> Problem requirements
From the message about ANSI and Unicode below, list every character code in which the ASCII characters are said to have the same numbers.

> Provided text
Re: ANSI and Unicode for x00 - xFF

From: Jukka K. Korpela (jkorpela@cs.tut.fi)
Date: Wed Oct 26 2005 - 12:20:32 CST

  • Next message: Chris Jacobs: "Re: ANSI and Unicode for x00 - xFF"

    On Wed, 26 Oct 2005, Velasquez, Carlos wrote:

    > I am new to this list and somewhat new to the Unicode standard.

    Welcome. You might find the FAQ at http://www.unicode.org useful, since it
    addresses some of the questions you asked. Admittedly, the FAQ is partly
    rather hard reading. I hope you can find a suitable tutorial.

    > I am hoping someone can help me understand the difference between ANSI
    > and UTF-8 for characters in the domain of x00 and xFF.

    First, the abbreviation "ANSI", when used to denote a character code,
    is a misnomer. There was once a draft by the American National Standards
    Institute. Microsoft created its own version of "Latin 1" and started
    calling it "ANSI", but the ANSI never approved it. The Microsoft code
    commonly called "ANSI" is properly called "windows-1252" (the official
    MIME encoding name) or "Windows Latin 1" (a common descriptive name).

    Second, UTF-8 is one of the encodings you can use for Unicode (and often
    the best choice). It might be confusing to compare it with windows-1252.
    _Logically_, Unicode assigns a unique number to each character, and this
    number can be physically represented in different ways - in UTF-8, you use
    one to four bytes (octets) per character. For the first code positions,
    these numbers are the same as in ISO-8859-1, also known as ISO Latin 1.
    The difference between ISO Latin 1 and Windows Latin 1 is that characters
    in code positions 128 to 159 decimal (80 to 9F in hexadecimal) are
    reserved for control characters in the former, assigned (in part) to
    some printable characters (mostly punctuation) in the latter.

    > Are the 7 bit ASCII characters a subset of the 8 bit ANSI character?

    The ASCII characters have the same numbers in ASCII, ISO Latin 1, Windows
    Latin 1 ("ANSI"), and Unicode.

    > I understand that the 7 bit ASCII characters are definitely a subset of
    > the UTF-8 set but am not sure if ANSI is a subset of UTF-8.

    UTF-8 is an encoding, thus at a different conceptual level. However,
    ASCII characters are represented "as such" as 8-bit bytes (with first bit
    zero) in UTF-8, whereas "ANSI" characters outside ASCII have a completely
    different representation (each of them occupies at least two bytes).

    > Here is why I ask:
    > Our database contains name information for a Spanish population. As
    > such, we store names such as "Sérgio Murilo" in our database which is
    > set to Unicode UTF-8. However, when we generate files and specify the
    > file encoding to be ANSI, we get the character "é" in double byte (xC3
    > and xA9).

    That's to be expected. The letter "é" (e with acute accent) is outside
    the ASCII range, and it is represented as two octets in UTF-8. If you view
    a UTF-8 encoded document in a program that interprets its input as "ANSI",
    you will see two characters in place of "é".

> Provided data
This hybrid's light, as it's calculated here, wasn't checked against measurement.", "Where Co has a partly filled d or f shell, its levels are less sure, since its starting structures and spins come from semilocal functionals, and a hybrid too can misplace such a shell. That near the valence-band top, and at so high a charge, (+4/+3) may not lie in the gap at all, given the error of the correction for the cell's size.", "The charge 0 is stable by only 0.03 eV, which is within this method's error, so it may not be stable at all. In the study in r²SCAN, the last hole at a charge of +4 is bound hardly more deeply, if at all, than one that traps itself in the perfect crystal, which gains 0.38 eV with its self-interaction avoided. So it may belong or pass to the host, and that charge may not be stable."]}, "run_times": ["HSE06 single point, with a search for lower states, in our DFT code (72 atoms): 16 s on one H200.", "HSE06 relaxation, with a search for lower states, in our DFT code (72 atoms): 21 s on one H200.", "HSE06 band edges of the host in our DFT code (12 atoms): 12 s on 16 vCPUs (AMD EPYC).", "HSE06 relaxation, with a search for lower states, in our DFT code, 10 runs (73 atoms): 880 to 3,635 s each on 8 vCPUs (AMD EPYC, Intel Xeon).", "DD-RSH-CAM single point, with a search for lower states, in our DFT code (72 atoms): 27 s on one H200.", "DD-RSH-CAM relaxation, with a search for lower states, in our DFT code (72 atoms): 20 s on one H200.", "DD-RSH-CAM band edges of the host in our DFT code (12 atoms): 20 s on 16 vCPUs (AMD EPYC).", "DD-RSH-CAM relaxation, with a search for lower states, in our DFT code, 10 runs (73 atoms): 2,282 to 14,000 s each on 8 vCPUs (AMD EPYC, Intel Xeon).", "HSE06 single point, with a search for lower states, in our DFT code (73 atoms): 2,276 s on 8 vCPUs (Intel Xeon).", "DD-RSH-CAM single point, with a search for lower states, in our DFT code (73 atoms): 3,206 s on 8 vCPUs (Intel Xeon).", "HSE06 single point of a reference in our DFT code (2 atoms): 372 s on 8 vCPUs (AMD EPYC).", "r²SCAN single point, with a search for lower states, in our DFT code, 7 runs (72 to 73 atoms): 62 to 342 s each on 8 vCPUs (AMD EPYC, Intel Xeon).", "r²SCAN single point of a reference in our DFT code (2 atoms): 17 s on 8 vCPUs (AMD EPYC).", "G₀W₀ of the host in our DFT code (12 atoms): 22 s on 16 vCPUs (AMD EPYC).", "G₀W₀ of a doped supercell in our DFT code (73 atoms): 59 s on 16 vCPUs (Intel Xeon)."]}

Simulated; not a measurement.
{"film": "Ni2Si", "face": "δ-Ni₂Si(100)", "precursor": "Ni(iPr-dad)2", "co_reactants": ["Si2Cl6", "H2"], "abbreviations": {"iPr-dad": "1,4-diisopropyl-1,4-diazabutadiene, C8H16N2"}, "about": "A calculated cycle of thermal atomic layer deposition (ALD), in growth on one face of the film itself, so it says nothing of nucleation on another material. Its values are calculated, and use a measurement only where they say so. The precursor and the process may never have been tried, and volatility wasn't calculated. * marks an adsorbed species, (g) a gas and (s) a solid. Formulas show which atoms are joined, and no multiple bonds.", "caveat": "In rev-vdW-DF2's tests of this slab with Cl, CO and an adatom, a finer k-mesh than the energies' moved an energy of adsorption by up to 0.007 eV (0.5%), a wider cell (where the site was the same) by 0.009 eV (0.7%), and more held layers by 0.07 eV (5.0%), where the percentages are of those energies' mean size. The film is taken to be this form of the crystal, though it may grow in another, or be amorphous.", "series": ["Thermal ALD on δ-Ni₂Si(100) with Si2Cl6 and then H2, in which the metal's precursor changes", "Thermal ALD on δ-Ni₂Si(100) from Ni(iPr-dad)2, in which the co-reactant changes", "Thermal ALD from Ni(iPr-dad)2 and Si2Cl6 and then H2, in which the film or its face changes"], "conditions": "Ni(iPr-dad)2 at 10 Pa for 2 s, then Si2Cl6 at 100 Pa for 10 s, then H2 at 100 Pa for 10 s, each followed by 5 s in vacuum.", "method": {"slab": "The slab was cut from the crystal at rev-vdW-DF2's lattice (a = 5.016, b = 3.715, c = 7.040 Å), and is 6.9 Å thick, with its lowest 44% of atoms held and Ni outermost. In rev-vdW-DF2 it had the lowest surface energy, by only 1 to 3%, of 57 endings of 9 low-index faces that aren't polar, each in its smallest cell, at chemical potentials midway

> Solution to the problem
- ASCII
- ISO Latin 1
- Windows Latin 1 ("ANSI")
- Unicode